The SILLY language is case sensitive, so variables a and A are considered unique. Variables are not explicitly declared, but are assumed to have initial values of 0 if not otherwise assigned. An assignment statement assigns an integer value to a variable. An output statement displays a single value (string or integer) on a line by itself. Within the program file, whitespace (any sequence of spaces, tabs, and returns) separates the individual tokens (language elements) in a program.
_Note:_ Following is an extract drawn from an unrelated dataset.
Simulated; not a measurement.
{"subject": "a clean grain boundary", "material": "Al (fcc)", "boundary": "Σ25 (710)[001] symmetric tilt boundary", "method": "Plane-wave PAW DFT in our DFT code, at 0 K, without vibrations or spin–orbit coupling. The cell is a periodic bicrystal of 102 atoms, with two equivalent boundaries about 15 Å apart. r²SCAN relaxed its atoms (to 0.01 eV/Å, from a shaken start in place of the program's test for saddles) and its third vector, with the other two held at r²SCAN's bulk lattice. The boundary's energy is the bicrystal's excess over the perfect crystal, on the same k-points in the plane. The work of separation is the energy to part one boundary into two faces in the same repeat, so it has no plastic work and no larger reconstruction. The faces are as the cut leaves them, and may keep part of the boundary. r²SCAN relaxed the faces on a coarser mesh, and their energy is on the bicrystal's. The values in PBEsol and RPBE are single points on r²SCAN's structures, scaled evenly to each method's own bulk volume. The bicrystal's mesh has 96 k-points, a Gaussian smearing of 0.15 eV is extrapolated to none, and the smooth cutoff's middle is 450 eV in r²SCAN, 450 eV in PBEsol and 450 eV in RPBE. The search for lower electronic states was on for these energies.", "search": "Potentials only proposed the structures. 2,779 trials, many with annealing, varied the grains' slide and the boundary's number of atoms, in repeats of up to 2 coincidence cells. Most ran on the learned potential NEP89, and the learned potential PET-MAD ranked the best. The first two searches, which were independent, ended on the same energy. r²SCAN relaxed 4 candidates, and this is the lowest that ended soundly, or the simplest within 0.003 J/m² plus 0.7% of it. The cut is the weakest that the potential found among 81 flat and wavy ones.", "lab_check": "This sort missed its lab check, of clean boundaries in metals. The median of three of our higher-energy boundaries stood for a polycrystal. The energies were measured hot, and ours are at 0 K. Works of separation are unchecked.", "our_tests": "These are of samples from all our crystals. Of 62 boundaries searched again, about three times as long and from other seeds, 4 fell by 3 to 5% in energy and no other by over 1%. In 30, grains 1.7 times as thick changed the energy by 1.3% on average (at most 6.5%), and the excess volume by 0.03 Å (10% of its mean). In 11 others, chosen for their strained grains, grains 1.8 times as thick raised r²SCAN's energy by 2 to 15%. Relaxing 13 again, with no symmetry and the program's own tolerances and test for saddles, left 12 within 0.5%, while one grain of the other transformed. On six, VASP's r²SCAN was within 3% of our DFT code's in the work of separation, and in the energy within 4%, or 0.003 J/m² for a twin of 0.02.", "geometry": {"relation": "The upper grain is the lower one turned by 180° about the boundary's normal.", "disorientation_deg": 16.3, "lower_grain's_directions": {"x": "[001]", "y": "[1-70]"}, "r²SCAN_lattice_constants_A": [3.995, 3.995, 3.995], "in_series": ["symmetric tilt about [001], at 16.3° (the tilt angle, which is 0° on (100))"]}, "boundary_energy_J_m2": {"r²SCAN": 0.623, "PBEsol": 0.531, "RPBE": 0.47}, "work_of_separation_J_m2": {"r²SCAN": 1.64, "PBEsol": 1.77, "RPBE": 1.34}, "agreement": "The methods agree on the sign of the boundary's energy, and span 25% of r²SCAN's value. The methods agree on the sign of the work of separation, and span 26% of r²SCAN's value.", "r²SCAN_form": {"about": "A bond joins atoms within 3.41 Å. An atom is disturbed if its nearest shells, of twelve or more atoms, lie, as a root mean square, over a tenth of the shortest bond from their places in either grain. A hole's radius is the distance from its middle to the nearest nucleus. Counts are for one boundary.", "excess_volume_A3_per_A2": 0.34, "repeat_in_coincidence_cells": 1, "repeat's_area_A2": 56.4, "the_boundary's_plane_is": "a mirror", "disturbed_atoms_per_nm2": 23.0, "net_bonds_missing_per_nm2": 10.6, "bonds_cut_in_separation_per_nm2": 42.5, "shortest_distances_A": {"bicrystal": {"Al–Al": 2.49}, "bulk": {"Al–Al": 2.82}}, "roomiest_hole's_radius_A": {"bicrystal": 2.46, "bulk": 2.0}}, "r²SCAN_sites": {"about": "The 12 most disturbed of the boundary's unlike sites, and then the bulk's.", "columns": ["element", "height_over_the_boundary_A", "in_each_repeat", "bonds", "shortest_bond_A", "mean_bond_A", "voronoi_volume_A3"], "rows": [["Al", 1.25, 2, 9, 2.49, 2.76, 17.1], ["Al", 0.0, 1, 14, 2.87, 3.12, 20.5], ["Al", 1.41, 2, 10, 2.66, 2.81, 17.9], ["Al", 0.0, 1, 10, 2.66, 2.7, 15.2], ["Al", 0.0, 1, 12, 2.87, 2.92, 17.7], ["Al", 1.79, 2, 11, 2.69, 2.79, 16.4], ["Al", 0.0, 1, 12, 2.77, 2.8, 15.6], ["Al", 0.0, 1, 12, 2.81, 2.85, 16.4], ["Al", 2.49, 2, 12, 2.64, 2.91, 17.1], ["Al", 3.02, 2, 12, 2.69, 2.85, 16.2], ["Al", 2.13, 2, 12, 2.74, 2.89, 16.9], ["Al", 2.04, 2, 12, 2.77, 2.85, 16.3], ["Al", "bulk", null, 12, 2.82, 2.82, 15.9]]}, "r²SCAN_other_forms": [{"repeat_in_coincidence_cells": 2, "boundary_energy_J_m2": 0.634, "excess_volume_A3_per_A2": 0.34}, {"repeat_in_coincidence_cells": 1, "boundary_energy_J_m2": 0.646, "excess_volume_A3_per_A2": 0.34}], "r²SCAN_structure": {"about": "The relaxed bicrystal, in Cartesian Å. One boundary lies at z = 14.75, and the other at about 0.", "cell": [[3.995, 0.0, 0.0], [0.0, 14.123, 0.0], [0.0, 0.0, 29.5]], "atoms": ["Al 1.00 1.08 0.00", "Al 3.00 13.15 0.00", "Al 1.00 11.09 0.00", "Al 3.00 3.08 0.00", "Al 1.00 5.02 0.00", "Al 3.00 9.21 1.25", "Al 1.00 7.27 1.41", "Al 3.00 5.26 1.79", "Al 1.00 3.19 1.98", "Al 3.00 1.21 2.04", "Al 1.00 13.38 2.13", "Al 3.00 11.53 2.49", "Al 1.00 9.55 3.02", "Al 3.00 7.50 3.38", "Al 1.00 5.51 3.67", "Al 3.00 3.48 3.91", "Al 1.00 1.49 4.09", "Al 3.00 13.69 4.30", "Al 1.00 11.78 4.58", "Al 3.00 9.81 4.96", "Al 1.00 7.80 5.29", "Al 3.00 5.77 5.60", "Al 1.00 3.76 5.86", "Al 3.00 1.79 6.12", "Al 1.00 13.98 6.36", "Al 3.00 12.05 6.62", "Al 1.00 10.08 6.91", "Al 3.00 8.07 7.21", "Al 1.00 6.05 7.54", "Al 3.00 4.04 7.84", "Al 1.00 2.08 8.13", "Al 3.00 0.15 8.39", "Al 1.00 12.33 8.63", "Al 3.00 10.36 8.89", "Al 1.00 8.35 9.15", "Al 3.00 6.33 9.46", "Al 1.00 4.31 9.79", "Al 3.00 2.34 10.17", "Al 1.00 0.43 10.45", "Al 3.00 12.64 10.66", "Al 1.00 10.64 10.84", "Al 3.00 8.62 11.08", "Al 1.00 6.63 11.37", "Al 3.00 4.57 11.73", "Al 1.00 2.59 12.26", "Al 3.00 0.75 12.62", "Al 1.00 12.91 12.71", "Al 3.00 10.93 12.77", "Al 1.00 8.87 12.96", "Al 3.00 6.85 13.34", "Al 1.00 4.91 13.50", "Al 3.00 13.04 14.75", "Al 1.00 0.97 14.75", "Al 3.00 3.03 14.75", "Al 1.00 11.05 14.75", "Al 3.00 9.11 14.75", "Al 1.00 4.91 16.00", "Al 3.00 6.85 16.16", "Al 1.00 8.87 16.54", "Al 3.00 10.93 16.73", "Al 1.00 12.91 16.79", "Al 3.00 0.75 16.88", "Al 1.00 2.59 17.24", "Al 3.00 4.57 17.77", "Al 1.00 6.63 18.13", "Al 3.00 8.62 18.42", "Al 1.00 10.64 18.66", "Al 3.00 12.64 18.84", "Al 1.00 0.43 19.05", "Al 3.00 2.34 19.33", "Al 1.00 4.31 19.71", "Al 3.00 6.33 20.04", "Al 1.00 8.35 20.35", "Al 3.00 10.36 20.61", "Al 1.00 12.33 20.87", "Al 3.00 0.15 21.11", "Al 1.00 2.08 21.37", "Al 3.00 4.04 21.66", "Al 1.00 6.05 21.96", "Al 3.00 8.07 22.29", "Al 1.00 10.08 22.59", "Al 3.00 12.05 22.88", "Al 1.00 13.98 23.14", "Al 3.00 1.79 23.38", "Al 1.00 3.76 23.64", "Al 3.00 5.77 23.90", "Al 1.00 7.80 24.21", "Al 3.00 9.81 24.54", "Al 1.00 11.78 24.92", "Al 3.00 13.69 25.21", "Al 1.00 1.49 25.41", "Al 3.00 3.48 25.59", "Al 1.00 5.51 25.83", "Al 3.00 7.50 26.12", "Al 1.00 9.55 26.48", "Al 3.00 11.53 27.01", "Al 1.00 13.38 27.37", "Al 3.00 1.21 27.46", "Al 1.00 3.19 27.52", "Al 3.00 5.26 27.71", "Al 1.00 7.27 28.09", "Al 3.00 9.21 28.25"]}, "run_times": ["search for the boundary's low forms, on the learned potential NEP89 (in LAMMPS) and the learned potential PET-MAD, 2 runs: 421 to 857 s each on 16 vCPUs (Intel Xeon).", "r²SCAN relaxation of the bulk, in our DFT code (1 atoms): 8 s on 16 vCPUs (AMD EPYC).", "r²SCAN relaxation of one form of the boundary, with single points of it and of the perfect crystal, in our DFT code (194 atoms): 242 s on 32 vCPUs (AMD EPYC).", "r²SCAN relaxation of one form of the boundary, with single points of it and of the perfect crystal, in our DFT code, 3 runs (94 to 102 atoms): 127 to 213 s each on 16 vCPUs (AMD EPYC).", "r²SCAN single points of the bicrystal and the perfect crystal, in our DFT code, 2 runs (102 to 194 atoms): 93 to 153 s each on 32 vCPUs (AMD EPYC).", "search for the weakest cut, on the learned potential PET-MAD (102 atoms): 122 s on 16 vCPUs (AMD EPYC).", "r²SCAN relaxation and single point of the cleaved cell, in our DFT code (102 atoms): 144 s on 32 vCPUs (AMD EPYC).", "PBEsol relaxation of the bulk, in our DFT code (1 atoms): 8 s on 16 vCPUs (AMD EPYC).", "PBEsol single points of the bicrystal and the perfect crystal, in our DFT code (102 atoms): 142 s on 16 vCPUs (Intel Xeon).", "PBEsol single point of the cleaved cell, in our DFT code (102 atoms): 91 s on 32 vCPUs (AMD EPYC).", "RPBE relaxation of the bulk, in our DFT code (1 atoms): 9 s on 16 vCPUs (AMD EPYC).", "RPBE single points of the bicrystal and the perfect crystal, in our DFT code (102 atoms): 115 s on 16 vCPUs (AMD EPYC).", "RPBE single point of the cleaved cell, in our DFT code (102 atoms): 106 s on 32 vCPUs (AMD EPYC).", "r²SCAN single points of the bicrystal and the perfect crystal, in our DFT code (94 atoms): 585 s on 16 vCPUs (Intel Xeon)."]}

Your SILLY interpreter should read the program from a file specified by the user and display the output that would be produced by the SILLY program. If a syntax error is encountered, the interpreter should display "SYNTAX ERROR" and halt. For example:

SAMPLE PROGRAMOUTPUT
begin x = 0 output "the number is" output x p2 = x + 2 output x + p2 + 5 output "done" end the number is 0 7 done
begin x0 = y + 1 output "x0 and y are" output x0 output y x4 = x0 + output "done" end x0 and y are 1 0 SYNTAX ERROR

Two useful classes are provided for your use:

Token (Token.h and Token.cpp)
This class encapsulates a token (language element), using an enumerated type to distinguish the different token types.
Tokenizer (Tokenizer.h and Tokenizer.cpp)
This class defines a token reader, which can read individual tokens from an input file. It provides member functions TokensRemain() which returns true if there are any remaining tokens to be read, and GetToken() which reads and returns the next token from the file.

To demonstrate the workings of these classes, the program demo.cpp utilizes a Tokenizer object to read in tokens from a file and display the tokens with their corresponding types.

Helpful hint 1: To convert a string of digits into its corresponding integer value, use the atoi function from the <cctype> library. For example, the call atoi("12") would return the integer value 12.

Helpful hint 2: Be forward thinking. For HW4, you will extend your interpreter to handle additional language features: conditionals and loops. Design your solution to this assignment with extensibility in mind.